Maira Hayat, Concurrent Anthropologist, Assistant Professor of Environment and Peace Studies at the University of Notre Dame.

A “mountain of silt” and a Moga (Outlet): Infrastructures of the Political

Abstract:

This talk builds on ethnographic and archival research on one of the world’s largest irrigation infrastructure networks, fed by Himalayan glacial melt, and administered by one of the largest public bureaucracies in Pakistan. It will trace the travels of water from a dam, through canals, into distributaries, then into watercourses, and finally onto agricultural land through outlets, by focusing on two extremities of the network—a dam and a moga (outlet). The moga marks the physical end of the Irrigation Department’s jurisdiction; through it, irrigation water passes from the Department’s control to water users. The Irrigation Department is meant to design outlets to specifications that enable water to flow to a fixed area. But often they are built smaller than that so less water flows through them.
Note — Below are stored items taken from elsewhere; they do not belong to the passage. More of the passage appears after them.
Relaxed structures from a DFT study of N on O's site next to N on O's site in ZnO (P63mc)

They can include metastable forms, forms that only their symmetry keeps from distorting, and reference structures, such as a clean host or a free molecule. Many lattices were held, and may come from another functional. Learned potentials proposed many of the starting structures, and made any amorphous part.

A supercell with the defect (2 N, 34 O and 36 Zn atoms, charge +2), relaxed in HSE06:
72
Lattice="1.6177 -8.4059 -5.2115 -1.6177 8.4059 -5.2115 9.7063 0 -5.2115" pbc="T T T"
O 8.118 -0.943 -13.635
Zn 8.098 0.932 -13.054
Zn 9.735 -1.868 -12.983
O 8.071 -4.693 -11.071
O 6.489 -1.828 -11.067
O 4.854 0.885 -11.083
O 8.046 0.941 -11.067
O 6.478 3.731 -11.056
O 8.075 6.556 -11.097
O 9.761 -1.884 -10.99
Zn 3.299 1.903 -10.566
Zn 6.514 -3.659 -10.45
Zn 1.63 -1.022 -10.481
Zn 9.667 -3.788 -10.427
Zn 4.854 -0.961 -10.404
Zn 8.112 -0.932 -10.43
Zn 6.392 1.866 -10.44
Zn 4.871 4.687 -10.425
Zn 8.043 4.734 -10.423
Zn 9.22 2.14 -10.191
O 3.304 1.914 -8.568
O 8.089 -6.535 -8.46
O 6.472 -3.755 -8.478
O 8.116 -0.96 -8.456
O 1.625 -0.949 -8.493
Zn 1.66 0.958 -8.499
O -0.006 1.883 -8.503
O 6.502 1.862 -8.468
O 4.868 4.678 -8.453
O 3.237 -3.718 -8.444
O 9.719 -3.718 -8.446
O 4.841 -0.944 -8.426
O 1.611 4.68 -8.44
O 8.112 4.67 -8.447
Zn 4.868 0.936 -7.856
Zn 3.252 3.754 -7.85
Zn 6.515 -7.52 -7.823
Zn 8.092 -4.663 -7.823
Zn 1.642 -4.637 -7.786
Zn 4.847 -4.644 -7.831
Zn 3.221 -1.857 -7.767
Zn 6.476 -1.884 -7.826
Zn 9.749 -1.844 -7.833
Zn 8.057 0.877 -7.794
Zn 0 3.734 -7.825
Zn 6.48 3.734 -7.843
Zn 4.856 6.543 -7.833
Zn 1.586 6.558 -7.83
N 1.986 1.022 -6.204
O 4.874 -4.641 -5.876
O 4.906 0.922 -5.865
O 3.254 3.767 -5.857
O 1.635 6.515 -5.882
O 3.25 -7.504 -5.836
O 1.625 -4.649 -5.829
O 3.169 -1.859 -5.773
O 6.466 -1.863 -5.85
O 8.105 0.899 -5.842
O -0.017 3.761 -5.834
N 1.178 0.654 -5.555
Zn 1.59 -6.517 -5.312
Zn 3.273 -3.77 -5.21
Zn 4.844 -0.954 -5.224
Zn 8.076 -0.952 -5.187
Zn 6.545 1.857 -5.219
Zn 1.623 4.668 -5.202
Zn 3.707 2.126 -5.036
Zn 1.613 -1.462 -4.66
O 4.83 -0.956 -3.251
O 0.022 1.84 -3.159
O 3.215 1.824 -3.213
Zn 1.623 0.792 -2.628

A supercell with the defect (2 N, 34 O and 36 Zn atoms, charge +2), relaxed in PBEsol:
72
Lattice="1.6177 -8.4059 -5.2115 -1.6177 8.4059 -5.2115 9.7063 0 -5.2115" pbc="T T T"
O 8.116 -0.948 -13.637
Zn 8.098 0.927 -13.059
Zn 9.737 -1.865 -12.978
O 8.075 -4.69 -11.074
O 6.484 -1.834 -11.069
O 4.853 0.89 -11.084
O 8.038 0.927 -11.075
O 6.481 3.735 -11.059
O 8.083 6.555 -11.101
O 9.76 -1.888 -10.988
Zn 3.282 1.896 -10.559
Zn 1.63 -1.001 -10.47
Zn 9.677 -3.795 -10.425
Zn 6.514 -3.667 -10.444
Zn 4.849 -0.96 -10.411
Zn 8.107 -0.941 -10.428
Zn 6.395 1.872 -10.439
Zn 4.868 4.684 -10.431
Zn 8.051 4.73 -10.418
Zn 9.236 2.112 -10.207
O 3.311 1.925 -8.56
O 8.094 -6.529 -8.457
O 6.473 -3.756 -8.475
O 8.123 -0.962 -8.455
O 1.628 -0.941 -8.483
O -0.001 1.881 -8.495
O 6.504 1.866 -8.469
O 4.87 4.684 -8.46
O 3.236 -3.72 -8.447
O 9.724 -3.712 -8.445
O 4.842 -0.949 -8.433
Zn 1.673 0.968 -8.394
O 1.603 4.692 -8.44
O 8.114 4.675 -8.443
Zn 4.875 0.932 -7.865
Zn 3.249 3.772 -7.854
Zn 6.51 -7.507 -7.828
Zn 4.845 -4.66 -7.839
Zn 8.097 -4.657 -7.821
Zn 1.642 -4.647 -7.791
Zn 3.224 -1.861 -7.762
Zn 6.479 -1.885 -7.827
Zn 9.772 -1.832 -7.839
Zn 8.058 0.878 -7.79
Zn 0 3.734 -7.821
Zn 6.48 3.739 -7.844
Zn 4.848 6.547 -7.833
Zn 1.554 6.579 -7.843
N 1.977 1.032 -6.164
O 3.253 -7.507 -5.877
O 4.87 -4.644 -5.88
O 6.466 -1.863 -5.853
O 4.917 0.913 -5.877
O 3.25 3.777 -5.866
O 1.628 6.52 -5.892
O 1.627 -4.662 -5.832
O 3.165 -1.858 -5.771
O 8.107 0.898 -5.837
O -0.015 3.753 -5.835
N 1.169 0.627 -5.493
Zn 1.609 -6.533 -5.303
Zn 3.267 -3.77 -5.211
Zn 4.844 -0.958 -5.222
Zn 8.08 -0.958 -5.189
Zn 6.544 1.861 -5.215
Zn 1.618 4.676 -5.203
Zn 3.681 2.108 -5.082
Zn 1.607 -1.443 -4.652
O 4.819 -0.951 -3.249
O 0.023 1.835 -3.164
O 3.213 1.819 -3.24
Zn 1.626 0.774 -2.655

A supercell with the defect (2 N, 34 O and 36 Zn atoms, charge +2), relaxed in RPBE:
72
Lattice="1.6177 -8.4059 -5.2115 -1.6177 8.4059 -5.2115 9.7063 0 -5.2115" pbc="T T T"
O 8.118 -0.954 -13.626
Zn 8.103 0.929 -13.063
Zn 9.739 -1.873 -12.967
O 8.073 -4.688 -11.077
O 6.483 -1.829 -11.066
O 4.85 0.885 -11.086
O 8.045 0.926 -11.079
O 6.487 3.735 -11.06
O 8.085 6.559 -11.094
O 9.772 -1.878 -10.979
Zn 3.269 1.895 -10.586
Zn 6.505 -3.668 -10.452
Zn 9.673 -3.791 -10.42
Zn 1.631 -1.006 -10.439
Zn 4.845 -0.961 -10.402
Zn 8.11 -0.94 -10.426
Zn 6.394 1.868 -10.448
Zn 4.871 4.68 -10.43
Zn 8.06 4.73 -10.419
Zn 9.23 2.116 -10.18
O 3.32 1.944 -8.576
O 8.094 -6.52 -8.455
O 6.462 -3.772 -8.479
O 1.628 -0.933 -8.456
O -0.002 1.889 -8.5
O 6.517 1.866 -8.472
O 4.872 4.688 -8.457
O 3.235 -3.716 -8.443
O 9.732 -3.681 -8.436
O 8.135 -0.975 -8.449
O 4.846 -0.948 -8.424
Zn 1.68 0.983 -8.409
O 1.594 4.728 -8.433
O 8.131 4.667 -8.441
Zn 4.875 0.941 -7.872
Zn 3.237 3.788 -7.86
Zn 6.508 -7.501 -7.834
Zn 1.655 -4.673 -7.785
Zn 4.833 -4.685 -7.845
Zn 8.106 -4.641 -7.825
Zn 3.227 -1.86 -7.752
Zn 6.485 -1.897 -7.831
Zn 9.818 -1.794 -7.831
Zn 8.062 0.868 -7.786
Zn 0.001 3.737 -7.824
Zn 6.485 3.741 -7.85
Zn 4.835 6.554 -7.832
N 1.975 1.049 -6.184
O 3.253 -7.525 -5.893
O 4.865 -4.634 -5.882
O 6.463 -1.865 -5.854
O 4.912 0.914 -5.883
O 3.24 3.77 -5.871
O 1.626 6.519 -5.885
O 1.629 -4.656 -5.822
O 3.151 -1.833 -5.764
O 8.107 0.891 -5.829
O -0.007 3.743 -5.837
N 1.161 0.638 -5.525
Zn 1.619 -6.537 -5.319
Zn 3.268 -3.752 -5.208
Zn 4.844 -0.955 -5.223
Zn 8.077 -0.967 -5.179
Zn 6.543 1.862 -5.218
Zn 1.616 4.673 -5.2
Zn 3.677 2.105 -5.064
Zn 1.607 -1.415 -4.637
O 4.802 -0.952 -3.246
O 3.178 1.787 -3.231
O 0.052 1.803 -3.147
Zn 1.624 0.643 -2.684
Zn 3.127 -1.784 -2.622

A supercell with the defect (2 N, 34 O and 36 Zn atoms, charge +2), relaxed in r2SCAN:
72
Lattice="1.6177 -8.4059 -5.2115 -1.6177 8.4059 -5.2115 9.7063 0 -5.2115" pbc="T T T"
O 8.119 -0.947 -13.635
Zn 8.099 0.929 -13.057
Zn 9.737 -1.869 -12.974
O 8.074 -4.692 -11.075
O 6.486 -1.832 -11.07
O 4.852 0.888 -11.086
O 8.041 0.932 -11.072
O 6.482 3.733 -11.057
O 8.082 6.556 -11.103
O 9.764 -1.888 -10.984
Zn 3.286 1.9 -10.565
Zn 1.631 -1.01 -10.468
Zn 9.673 -3.795 -10.424
Zn 6.515 -3.664 -10.447
Zn 4.85 -0.961 -10.409
Zn 8.109 -0.94 -10.431
Zn 6.393 1.868 -10.442
Zn 4.87 4.684 -10.429
Zn 8.051 4.733 -10.42
Zn 9.229 2.121 -10.195
O 3.31 1.924 -8.566
O 8.093 -6.53 -8.459
O 6.472 -3.758 -8.477
O 8.12 -0.964 -8.456
O 1.627 -0.944 -8.483
O -0.002 1.882 -8.498
O 6.505 1.864 -8.471
O 4.87 4.681 -8.458
O 3.236 -3.719 -8.446
O 9.723 -3.712 -8.443
O 4.84 -0.948 -8.43
Zn 1.671 0.965 -8.431
O 1.605 4.693 -8.439
O 8.115 4.673 -8.445
Zn 4.873 0.934 -7.865
Zn 3.248 3.769 -7.853
Zn 6.512 -7.511 -7.828
Zn 4.844 -4.656 -7.837
Zn 8.097 -4.656 -7.821
Zn 1.643 -4.646 -7.787
Zn 3.223 -1.861 -7.759
Zn 6.478 -1.887 -7.828
Zn 9.771 -1.83 -7.841
Zn 8.056 0.874 -7.789
Zn 0 3.733 -7.82
Zn 6.48 3.737 -7.846
Zn 4.85 6.546 -7.834
Zn 1.558 6.58 -7.842
N 1.973 1.036 -6.181
O 3.252 -7.508 -5.862
O 4.87 -4.64 -5.879
O 6.466 -1.864 -5.853
O 4.913 0.916 -5.875
O 3.252 3.774 -5.863
O 1.63 6.519 -5.891
O 1.627 -4.657 -5.829
O 3.16 -1.854 -5.769
O 8.106 0.896 -5.837
O -0.014 3.753 -5.832
N 1.171 0.64 -5.525
Zn 1.603 -6.529 -5.308
Zn 3.269 -3.766 -5.209
Zn 4.843 -0.957 -5.226
Zn 8.08 -0.959 -5.187
Zn 6.544 1.859 -5.218
Zn 1.621 4.675 -5.204
Zn 3.69 2.114 -5.064
Zn 1.607 -1.441 -4.645
O 4.822 -0.954 -3.251
O 0.023 1.833 -3.158
O 3.209 1.818 -3.23
Zn 1.624 0.768 -2.645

Then, among mediations of sociality, political and bureaucratic authority, the exchange of money, and manipulation of silt, the outlet is enlarged, and more water flows onto water users’ fields. The talk conceptualizes “counter-engineering” as a modality of the political. Where recent literature has shown how infrastructures condition behavior, this talk will show how infrastructures create political subjects – whether individual or collective – in a thoroughly engineered geography such as Pakistan’s Punjab.

Maira Hayat is an Assistant Professor of Environment and Peace Studies.